Case in point: We went into Iraq in the nineties to free Kuwait, and when we did we left. There was no call to go in and remove the tyrant leading them that was not our goal. Our goal was to free Kuwait, and that's all we did. We did what we set out to do without misleading the people or lying to congress. Our troops were well supplied, and we had a set plan in place with UN support. Not to mention the help of several other countries.
This time we went into Iraq with no basis of fact other than the idea that Al Qaeda might have had terrorist training camps there and Saddam had gassed his own people.
Sure there was also information about WMD's but that was secondary at first. That information was handed out as a primer to get us thinking about them in a worse light. Once the idea was there, the stories of Saddam's regime using WMD's on his own people, and how he plans to use it on us seemed so much more palatable. If all or at least most of these claims were proven true, our war would have been justified, but sadly they have almost all been proven false. The only bit of truth in all of it was the fact he was a tyrant and did gas his own people.
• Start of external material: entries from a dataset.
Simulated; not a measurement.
{"formula": "K2GeF6", "space_group": "P6_3mc", "property": "Raman spectrum", "method": {"name": "harmonic modes at Γ, from force constants, Born charges and Raman tensors by perturbation theory in r²SCAN, with Placzek's formula for a powder's areas at 532 nm and 300 K, off resonance", "program": "The DFT code, with our own scripts for the modes, their symmetries and their areas", "known_error": "In our tests on 40 insulators, half of 110 measured Raman lines were met within 1.4%, and nine in ten within 7%; the line of largest area was the one that is measured strongest in 8 of 10 crystals (whose spectra we took from memory), and no efficiency was set against a measured one."}, "notes": ["Strongest means of largest area. Widths aren't calculated, and a narrow line may stand taller.", "Only a few kinds of bond are examined in naming a mode's motion, so it may also stretch others.", "Polar modes are given at their transverse frequencies, with only the Raman area that is scattered within about 15 cm⁻¹ of those. Their longitudinal and oblique waves scatter at other frequencies, and are left out of the lines, the total and the shares.", "Stability away from Γ wasn't calculated.", "The remaining notes are on the crystal's structure and ground state.", "The gap of a halide in r²SCAN is typically 25 to 35% too narrow, by our tests."], "structure": {"cell": {"a": 5.696, "c": 9.26}, "sites": [["K", "2a", 0, 0, 0], ["K", "2b", "1/3", "2/3", 0.2237], ["Ge", "2b", "1/3", "2/3", 0.8402], ["F", "6c", 0.1811, 0.8189, 0.7327], ["F", "6c", 0.4817, 0.5183, 0.9546]], "relaxed_in": "r²SCAN", "starting_structure": "a calculated one from the Materials Project"}, "values": {"lines_allowed_by_symmetry": 23, "strongest_line_cm-1": 611, "strongest_line_percent_of_area": 64, "strongest_line_efficiency_1e-9_per_cm_per_sr": 34, "total_efficiency_1e-9_per_cm_per_sr": 53, "lines": [{"frequency_cm-1": 52, "symmetry": "E2", "area_percent_of_strongest": "<1", "kinetic_energy_and_motion": "F 57%, Ge 27%, K 16%; shifts GeF₆ groups"}, {"frequency_cm-1": 65, "symmetry": "E2", "area_percent_of_strongest": "<1", "kinetic_energy_and_motion": "F 87%; turns GeF₆ groups"}, {"frequency_cm-1": 79, "symmetry": "E1", "area_percent_of_strongest": 2, "kinetic_energy_and_motion": "F 98%; turns GeF₆ groups"}, {"frequency_cm-1": 99, "symmetry": "A1", "area_percent_of_strongest": 2, "kinetic_energy_and_motion": "K 83%"}, {"frequency_cm-1": 110, "symmetry": "E2", "area_percent_of_strongest": 3, "kinetic_energy_and_motion": "K 93%"}, {"frequency_cm-1": 119, "symmetry": "E1", "area_percent_of_strongest": "<1", "kinetic_energy_and_motion": "K 82%"}, {"frequency_cm-1": 125, "symmetry": "A1", "area_percent_of_strongest": 2, "kinetic_energy_and_motion": "K 87%"}, {"frequency_cm-1": 136, "symmetry": "E1", "area_percent_of_strongest": 1, "kinetic_energy_and_motion": "K 86%"}, {"frequency_cm-1": 136, "symmetry": "E2", "area_percent_of_strongest": 1, "kinetic_energy_and_motion": "K 83%"}, {"frequency_cm-1": 209, "symmetry": "E1", "area_percent_of_strongest": "<1", "kinetic_energy_and_motion": "F 100%; bends GeF₆ groups"}, {"frequency_cm-1": 216, "symmetry": "E2", "area_percent_of_strongest": "<1", "kinetic_energy_and_motion": "F 100%; bends GeF₆ groups"}, {"frequency_cm-1": 315, "symmetry": "A1", "area_percent_of_strongest": 5, "kinetic_energy_and_motion": "F 85%; bends GeF₆ groups"}, {"frequency_cm-1": 324, "symmetry": "E2", "area_percent_of_strongest": 13, "kinetic_energy_and_motion": "F 99%; bends GeF₆ groups"}, {"frequency_cm-1": 327, "symmetry": "E1", "area_percent_of_strongest": 8, "kinetic_energy_and_motion": "F 99%; bends GeF₆ groups"}, {"frequency_cm-1": 338, "symmetry": "A1", "area_percent_of_strongest": 4, "kinetic_energy_and_motion": "F 80%, Ge 20%; bends GeF₆ groups"}, {"frequency_cm-1": 339, "symmetry": "E1", "area_percent_of_strongest": "<1", "kinetic_energy_and_motion": "F 66%, Ge 34%; bends GeF₆ groups"}, {"frequency_cm-1": 342, "symmetry": "E2", "area_percent_of_strongest": "<1", "kinetic_energy_and_motion": "F 66%, Ge 33%; bends GeF₆ groups"}, {"frequency_cm-1": 475, "symmetry": "E2", "area_percent_of_strongest": 2, "kinetic_energy_and_motion": "F 100%; stretches Ge–F antisymmetrically"}, {"frequency_cm-1": 483, "symmetry": "E1", "area_percent_of_strongest": 7, "kinetic_energy_and_motion": "F 100%; stretches Ge–F antisymmetrically"}, {"frequency_cm-1": 591, "symmetry": "E1", "area_percent_of_strongest": "<1", "kinetic_energy_and_motion": "F 72%, Ge 28%; stretches Ge–F antisymmetrically"}, {"frequency_cm-1": 592, "symmetry": "A1", "area_percent_of_strongest": "<1", "kinetic_energy_and_motion": "F 73%, Ge 27%; stretches Ge–F antisymmetrically"}, {"frequency_cm-1": 598, "symmetry": "E2", "area_percent_of_strongest": "<1", "kinetic_energy_and_motion": "F 72%, Ge 28%; stretches Ge–F antisymmetrically"}, {"frequency_cm-1": 611, "symmetry": "A1", "area_percent_of_strongest": 100, "kinetic_energy_and_motion": "F 100%; stretches Ge–F symmetrically"}], "optical_modes_by_where_symmetry_allows_them": {"Raman": "9E2", "Raman and infrared": "6A1 + 8E1", "neither Raman nor infrared": "2A2 + 7B1 + 2B2"}, "mean_electronic_permittivity": 1.99}, "ground_state": {"method": "r²SCAN", "program": "dft", "energy_above_hull_meV_per_atom": 0, "magnetic_order": "none"}, "notes_on_the_results": {"notes": ["In the vibration at 611 cm⁻¹, with the largest move of an atom taken as 0.1 Å, the first-order changes of length include +0.08 to +0.10 Å for Ge–F (1.80 to 1.81 Å long) and −0.09 to 0.00 Å for K–F (2.80 to 3.05 Å long, and changing most at 2.80).", "For the three strongest lines, the sites with at least 15% of the kinetic energy are: F2 (57%) and F1 (43%) in the A1 line at 611 cm⁻¹; F1 (52%) and F2 (47%) in the E2 line at 324 cm⁻¹; F1 (50%) and F2 (48%) in the E1 line at 327 cm⁻¹. An element's sites are numbered in the structure's order."]}, "run_times": {"this_property": ["r²SCAN DFPT Γ-point phonons, permittivity and Born charges with their ground state (18 atoms, 48 k-points, further k-points of its own for the field's response): 4 s on one H100 GPU.", "r²SCAN DFPT Raman tensors and χ⁽²⁾ with their ground state (18 atoms, 18 k-points, 48-point k-mesh for the density and further k-points of its own for the field's response): 5 s on one H100 GPU.", "Together these used 9 s of an H100."]}}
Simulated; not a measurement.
{"series": "Exchange of hydroxide, oxide or water for H₂O₂, to give M(VI) with 3 × peroxide, at a net charge of −1", "what_changes": "the element M", "about": "These values are gathered from the members' own records, and the series may have further members that aren't given here. A pair of members is compared in the methods that have both. The methods disagree on it if two put it in opposite orders, each by more than any stated margin, and it's otherwise too close to tell if one is within that margin. Signs are counted likewise. A percentage is null where the mean size is within the margin. Agreement between methods doesn't show that they're right.", "quantities": [{"quantity": "log₁₀ K of exchange, with 12 outer waters", "methods_and_checks": ["Single points in def2-TZVPD and SMD water, with any CCSD(T) near its basis limit, on B3LYP-D4's structures and vibrations of the lowest forms that a learned potential proposed, at 25 °C. Any CCSD(T) has ωB97M-V's outer waters. All methods share their arrangements, which scatter by about 6 kJ/mol a solute, so small differences between members may be chance. We found too few measured constants of this sort to check it. As a rough guide, this is the check of our binding constants. Against 287 binding constants that were measured, or follow from measured constants, ωB97M-V's values with 12 outer waters were 1.8 powers of ten off on average (52% of their mean size), with a mean error of +0.6."], "members": [{"member": "Mo", "note": "[MoO(O₂)₂(OH)(H₂O)]⁻ + H₂O₂ ⇌ [MoO(HO₂)(O₂)₂(H₂O)]⁻ + H₂O.", "ωB97M-V": 1.8, "PBE0-D3(BJ)": 2.1, "r²SCAN-D4": 2.7}, {"member": "Te", "note": "[TeO(HO₂)₂(OH)₃]⁻ + H₂O₂ ⇌ [TeO(HO₂)₃(OH)₂]⁻ + H₂O.", "ωB97M-V": -4.6, "PBE0-D3(BJ)": -4.5, "r²SCAN-D4": -3.8, "CCSD(T)": -4.8}, {"member": "W", "note": "[WO(O₂)₂(OH)(H₂O)]⁻ + H₂O₂ ⇌ [WO(HO₂)(O₂)₂(H₂O)]⁻ + H₂O. Its record lists a doubt.", "ωB97M-V": -1.9, "PBE0-D3(BJ)": -0.8, "r²SCAN-D4": -1.0, "CCSD(T)": -1.5}], "agreement": {"margin": 0.5, "all methods": {"on_each_member's_sign": {"agree": 3, "disagree": 0}, "on_each_pair's_order": {"agree": 3, "disagree": 0}}, "PBE0-D3(BJ) against ωB97M-V": {"on_each_member's_sign": {"agree": 3, "disagree": 0}, "on_each_pair's_order": {"agree": 3, "disagree": 0}, "mean_difference": 0.5, "mean_absolute_difference_as_percent_of_the_mean_size": 18.1, "mean_absolute_difference_in_changes_between_members_as_percent_of_their_mean_size": 15.6}, "r²SCAN-D4 against ωB97M-V": {"on_each_member's_sign": {"agree": 3, "disagree": 0}, "on_each_pair's_order": {"agree": 3, "disagree": 0}, "mean_difference": 0.867, "mean_absolute_difference_as_percent_of_the_mean_size": 31.3, "mean_absolute_difference_in_changes_between_members_as_percent_of_their_mean_size": 1.6}, "CCSD(T) against ωB97M-V": {"on_each_member's_sign": {"agree": 2, "disagree": 0}, "on_each_pair's_order": {"agree": 1, "disagree": 0}, "mean_difference": 0.1, "mean_absolute_difference_as_percent_of_the_mean_size": 9.2, "mean_absolute_difference_in_changes_between_members_as_percent_of_their_mean_size": 22.2}}}, {"quantity": "log₁₀ K of exchange, with no outer waters", "methods_and_checks": ["Single points in def2-TZVPD and SMD water, with any CCSD(T) near its basis limit, on B3LYP-D4's structures and vibrations of the lowest forms that a learned potential proposed, at 25 °C. We found too few measured constants of this sort to check it. As a rough guide, this is the check of our binding constants. Against 287 binding constants that were measured, or follow from measured constants, ωB97M-V's values with no outer waters were 8.1 powers of ten off on average (232% of their mean size), with a mean error of +8.0."], "members": [{"member": "Mo", "note": "[MoO(O₂)₂(OH)]⁻ + H₂O₂ ⇌ [MoO(HO₂)(O₂)₂(H₂O)]⁻.", "ωB97M-V": -1.2, "PBE0-D3(BJ)": -2.1, "r²SCAN-D4": 0.3, "LC-ωPBE-D3(BJ)": -2.4, "CCSD(T)": -1.1}, {"member": "Te", "note": "[TeO(HO₂)₂(OH)₃]⁻ + H₂O₂ ⇌ [TeO(HO₂)₃(OH)₂]⁻ + H₂O.", "ωB97M-V": -3.5, "PBE0-D3(BJ)": -2.8, "r²SCAN-D4": -1.2, "LC-ωPBE-D3(BJ)": -4.1, "CCSD(T)": -3.6}, {"member": "W", "note": "[WO(O₂)₂(OH)(H₂O)]⁻ + H₂O₂ ⇌ [WO(HO₂)(O₂)₂(H₂O)]⁻ + H₂O. Its record lists a doubt.", "ωB97M-V": -1.2, "PBE0-D3(BJ)": -1.2, "r²SCAN-D4": -0.1, "LC-ωPBE-D3(BJ)": -1.7, "CCSD(T)": -0.9}], "agreement": {"margin": 0.5, "all methods": {"on_each_member's_sign": {"agree": 1, "disagree": 0, "too_close_to_tell": 2}, "on_each_pair's_order": {"agree": 2, "disagree": 0, "too_close_to_tell": 1}}, "PBE0-D3(BJ) against ωB97M-V": {"on_each_member's_sign": {"agree": 3, "disagree": 0}, "on_each_pair's_order": {"agree": 2, "disagree": 0, "too_close_to_tell": 1}, "mean_difference": -0.0667, "mean_absolute_difference_as_percent_of_the_mean_size": 27.1, "mean_absolute_difference_in_changes_between_members_as_percent_of_their_mean_size": 69.6}, "r²SCAN-D4 against ωB97M-V": {"on_each_member's_sign": {"agree": 1, "disagree": 0, "too_close_to_tell": 2}, "on_each_pair's_order": {"agree": 2, "disagree": 0, "too_close_to_tell": 1}, "mean_difference": 1.63, "mean_absolute_difference_as_percent_of_the_mean_size": 83.1, "mean_absolute_difference_in_changes_between_members_as_percent_of_their_mean_size": 52.2}, "LC-ωPBE-D3(BJ) against ωB97M-V": {"on_each_member's_sign": {"agree": 3, "disagree": 0}, "on_each_pair's_order": {"agree": 2, "disagree": 0, "too_close_to_tell": 1}, "mean_difference": -0.767, "mean_absolute_difference_as_percent_of_the_mean_size": 39.0, "mean_absolute_difference_in_changes_between_members_as_percent_of_their_mean_size": 30.4}, "CCSD(T) against ωB97M-V": {"on_each_member's_sign": {"agree": 3, "disagree": 0}, "on_each_pair's_order": {"agree": 2, "disagree": 0, "too_close_to_tell": 1}, "mean_difference": 0.1, "mean_absolute_difference_as_percent_of_the_mean_size": 8.5, "mean_absolute_difference_in_changes_between_members_as_percent_of_their_mean_size": 17.4}}}, {"quantity": "the product's shortest bond from the centre to that ligand, in Å", "methods_and_checks": ["B3LYP-D4 in C-PCM water, with no outer waters."], "members": [{"member": "Mo", "note": "In [MoO(HO₂)(O₂)₂(H₂O)]⁻.", "B3LYP-D4": 1.946}, {"member": "Te", "note": "In [TeO(HO₂)₃(OH)₂]⁻.", "B3LYP-D4": 2.073}, {"member": "W", "note": "In [WO(HO₂)(O₂)₂(H₂O)]⁻.", "B3LYP-D4": 1.955}]}]}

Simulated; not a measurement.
{"formula": "Gd2VO4(AsO4)", "space_group": "I-4m2", "property": "lattice thermal conductivity", "of": {"temperature_K": 600}, "method": {"name": "the phonons' Boltzmann equation with three-phonon, four-phonon and isotope scattering but none by spins, and wave-like tunnelling between branches, on forces from r²SCAN", "program": "The DFT code, phono3py 4.13 and FourPhonon 1.3, with our own scripts for the force constants", "known_error": "In our test of r²SCAN near 300 K on 44 crystals that are bonded in three dimensions, it lay typically 13% above single crystals' measured values and 50% above polycrystals', and one in ten was off by a factor of 2. None of those was a metal or a magnet, or held hydrogen."}, "notes": ["The crystal is taken as perfectly ordered, and any mixing of its elements on one kind of site, as in a solid solution, would usually lower the conductivity, and greatly if their masses differ widely.", "The conductivity is a mean over directions, for the perfect lattice as it is at 0 K, whether or not that survives to this temperature.", "The force constants were fitted to the forces in 118 randomly displaced supercells, with Born charges found by perturbation theory with PBEsol+U, on the crystal as relaxed in that, with a U of 2.4 eV on V.", "The forces are those of the ferrimagnetic state that was calculated, at 0 K. Heat that the spins carry is left out, and so is their scattering of phonons. That scattering would lower the lattice's part, above all where the spins are disordered. In our test at 300 K, MnF₂, MnO and MnTe, and NiO and Fe₂O₃ with a U, came out at 0.7 to 1.4 times their measured conductivities, but Cr₂O₃ at 3.4 times.", "The strongest bonds set the cubic forces' share, which says little of a loosely held atom.", "The carriers' medians are weighted by the heat that each mode carries, and that of the free path needn't be the product of the other two. These medians follow whichever modes still carry the heat, so more scattering can raise them.", "Branches are counted from the lowest at each wavevector.", "The phonons' mesh has 686 wavevectors, and a listed mode's share of the heat is that of all its equivalent wavevectors together. The modes nearest Γ also stand for the longer waves that the mesh misses, so their shares, and those of the lowest frequencies, depend on the mesh.", "Tunnelling between branches is in the conductivity, and is left out of the shares of the heat and of the medians.", "An element's sites are numbered in the order in which the structure lists them.", "The heat capacity and the diffusivity too are the vibrations' alone.", "Wavevectors q are in the reciprocal axes of the conventional cell.", "The remaining notes are on the crystal's structure and ground state.", "In a wide-gap oxide of Ti, V, Nb, Ta, Mo or W, the gap in r²SCAN is typically 0 to 15% below the measured edge of absorption, by our tests.", "r²SCAN can choose the wrong magnetic order, or give one to a crystal that really has none."], "caution": "The crystal's structure or ground state is in some doubt; see the notes after the results.", "structure": {"cell": {"a": 7.185, "c": 6.351}, "sites": [["Gd", "2a", 0, 0, 0], ["Gd", "2c", 0, 0.5, 0.25], ["V", "2b", 0, 0, 0.5], ["As", "2d", 0, 0.5, 0.75], ["O", "8i", 0.1822, 0, 0.6726], ["O", "8i", 0.32, 0, 0.079]], "relaxed_in": "r²SCAN", "starting_structure": "a calculated one, made by putting other elements into a structure from the Materials Project or the Crystallography Open Database and relaxing it with the learned potential PET-OMat"}, "values": {"conductivity_W_per_m_K": 4.2, "conductivity_by_axis_W_per_m_K": {"a": 3.9, "b": 3.9, "c": 4.8}, "isotopically_pure_conductivity_W_per_m_K": 4.2, "conductivity_in_100_nm_grains_W_per_m_K": 3.3, "conductivity_by_axis_within_one_100_nm_grain_W_per_m_K": {"a": 3.0, "b": 3.0, "c": 3.8}, "frequency_below_which_heat_is_carried_in_100_nm_grains_cm-1": {"50%": 70, "90%": 171}, "percent_of_heat_by_the_lowest_three_branches_in_100_nm_grains": 77, "lattice_thermal_diffusivity_mm2_per_s": 1.5, "isochoric_heat_capacity_MJ_per_m3_K": 2.76, "heat_carriers": {"median_free_path_nm": 21, "median_speed_km_per_s": 3.0, "median_lifetime_ps": 6.1, "percent_of_heat_capacity_that_carries_half_the_heat": 1.1}, "frequency_below_which_heat_is_carried_cm-1": {"50%": 62, "90%": 151}, "percent_of_heat_by_frequency_cm-1": {"0 to 50": 34, "50 to 100": 46, "100 to 150": 10, "150 to 200": 4, "200 to 250": 0, "250 to 300": 1, "300 to 350": 1, "over 350": 4}, "percent_of_heat_by_branch": {"1": 35, "2": 28, "3": 19, "4": 1, "5": 2, "6": 3, "7 to 36": 12}, "modes_that_carry_the_most_heat": [{"branch": 3, "at": "q = (1/7, 0, 1/7)", "equivalent_wavevectors": 8, "frequency_cm-1": 64, "speed_km_per_s": 6.3, "lifetime_ps": 7.9, "percent_of_heat": 4.0}, {"branch": 2, "at": "q = (1/7, 0, 0)", "equivalent_wavevectors": 4, "frequency_cm-1": 20, "speed_km_per_s": 3.0, "lifetime_ps": 54, "percent_of_heat": 3.4}, {"branch": 1, "at": "q = (1/7, 0, 1/7)", "equivalent_wavevectors": 8, "frequency_cm-1": 25, "speed_km_per_s": 2.7, "lifetime_ps": 30, "percent_of_heat": 2.8}, {"branch": 3, "at": "q = (1/7, 0, 0)", "equivalent_wavevectors": 4, "frequency_cm-1": 42, "speed_km_per_s": 6.2, "lifetime_ps": 11, "percent_of_heat": 2.8}, {"branch": 3, "at": "q = (1/7, 1/7, 1/7)", "equivalent_wavevectors": 8, "frequency_cm-1": 70, "speed_km_per_s": 5.9, "lifetime_ps": 6.8, "percent_of_heat": 2.7}, {"branch": 2, "at": "q = (1/7, 0, 1/7)", "equivalent_wavevectors": 8, "frequency_cm-1": 40, "speed_km_per_s": 4.0, "lifetime_ps": 12, "percent_of_heat": 2.4}, {"branch": 1, "at": "q = (1/7, 0, 0)", "equivalent_wavevectors": 4, "frequency_cm-1": 11, "speed_km_per_s": 1.6, "lifetime_ps": 140, "percent_of_heat": 2.3}, {"branch": 1, "at": "q = (2/7, 1/7, 1/7)", "equivalent_wavevectors": 16, "frequency_cm-1": 47, "speed_km_per_s": 3.8, "lifetime_ps": 8.3, "percent_of_heat": 2.2}], "heat_capacity_weighted_anharmonic_linewidth_percent_of_frequency": 3.6, "cubic_forces_at_classical_thermal_displacements_percent_of_harmonic": 21, "four_phonon_percent_of_heat_carrying_phonons_scattering": 10, "tunnelling_percent_of_conductivity": 11}, "ground_state": {"method": "r²SCAN", "program": "dft", "energy_above_hull_meV_per_atom": 0, "magnetic_order": "ferrimagnetic", "kind_of_order_is_decided_in_this_method": false}, "notes_on_the_results": {"notes": ["The conductivity would be 13% higher without four-phonon scattering, and 1% higher in the relaxation-time approximation.", "Our own correction for the longest sound waves, which phono3py's mesh samples poorly, gives 11% of the conductivity.", "The grains' walls are taken to scatter every phonon. The conductivity in grains includes 0.45 W/(m K) of tunnelling, which was calculated again with the walls' scattering added to the modes' widths. The values by axis within one grain include tunnelling.", "Tunnelling isn't calculated again for the mean values without four-phonon scattering and with one isotope of each element, but is held at 0.45 W/(m K).", "By the fitted force constants, the lowest optical mode at Γ is 87 cm⁻¹, moving the atoms mostly perpendicular to c, with 100% of its kinetic energy on O (54% on O1 and 46% on O2); and the lowest mode of the waves that double the cell, at the zone-boundary point q = (0, 0, 1), is 48 cm⁻¹, moving the atoms mostly perpendicular to c, with 64% of its kinetic energy on Gd (33% on Gd1 and 31% on Gd2), 17% on O and 11% on As. A mode can be low because its atoms are heavy, so these shares needn't show which atom is held most loosely.", "A separate calculation of its harmonic spectrum, by frozen waves, found no imaginary mode at its own wavevectors.", "The remaining notes are on the crystal's structure and ground state.", "The magnetic order is undecided, since the lowest states are too close to rank with confidence. Its opposed Gd moments are equal, as in an antiferromagnet, and it counts as ferrimagnetic only because no symmetry relates their sites."]}, "run_times": {"this_property": ["Drawing of randomly displaced supercells: 3 s on 4 vCPUs (AMD EPYC).", "r²SCAN single point, 84 runs (spin-polarised): from 8 s (36 atoms, 2×2×2 k-mesh) to 76 s (60 atoms, 9 k-points) on 16 vCPUs, summing to 34 min.", "r²SCAN single point, 38 runs (spin-polarised): from 16 s (36 atoms, 4 k-points) to 70 s (48 atoms, 4 k-points) on 4 vCPUs (Intel Xeon), summing to 28 min.", "PBEsol+U single point, 2 runs (12 atoms, spin-polarised): 14 s (4×4×4 k-mesh) and 21 s (256 k-points) on 4 vCPUs (Intel Xeon).", "PBEsol+U relaxation (12 atoms, 4×4×4 k-mesh, spin-polarised, 7 steps): 22 s on 4 vCPUs (Intel Xeon).", "PBEsol+U single point with band energies, 2 runs (12 atoms, 256 k-points, spin-polarised): 28 s (bands at 10 k-points) and 49 s (bands at 61 k-points) on 4 vCPUs (Intel Xeon).", "PBEsol+U DFPT permittivity and Born charges with their ground state (12 atoms, 4×4×4 k-mesh, further k-points of its own for the field's response, spin-polarised): 25 s on 16 vCPUs (Intel Xeon).", "phono3py and FourPhonon, phonon Boltzmann transport with three-phonon scattering and randomly sampled four-phonon processes, after a fit of force constants to given forces (12 atoms, 686 three-phonon q-points): 3.5 min on 16 vCPUs (AMD EPYC).", "Together these used 12 vCPU-hours."]}}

The man responsible for the most heinous and disgusting act of violence in modern times has gone uncaught and unpunished while we wage war against a lesser threat. We go looking in Iraq for a man who is living and last seen in Afghanistan, and while nearly all of the 911 terrorists are Saudi Arabian including Osama Bin Laden himself (who is a nephew of the Saudi royal family by the way).
All the while this mess is reported by competing news networks, each with their own versions of the story and agenda. Is there any way possible to get the real truth when our media has been so tainted by politics and corporate sponsorship?
Our leaders are now so busy telling us who amongst them is at fault; they forget what their job is. They are so wrapped up in their respective parties that democracy has now become secondary to maintaining power. They tell us we are not safe because of our freedoms and with a little bit of "tweaking" they could do a much better job. Benjamin Franklin once wrote:" Those who would give up essential liberty to purchase a little temporary safety deserve neither liberty nor safety." If the idea of liberty itself were not enough to convince you, maybe the words of a wise man will. My freedoms do not make you unsafe; neither will my imprisonment because the threat does not come from me. The threat they scare you with comes from somewhere else, and comes here by their mistakes in foreign policy and immigration.
The worst part of this whole thing is in the way our government has treated the best and brightest of our youth. These brave and heroic young men and women volunteered to go over and fight terrorism for us, and when they get there they find the enemy always changing, a war that is all but unsupported back home, a poorly planned effort, and insufficient supplies. Want to know how to hurt a soldier the most? Ask some of the Vietnam veterans and I bet they can tell you.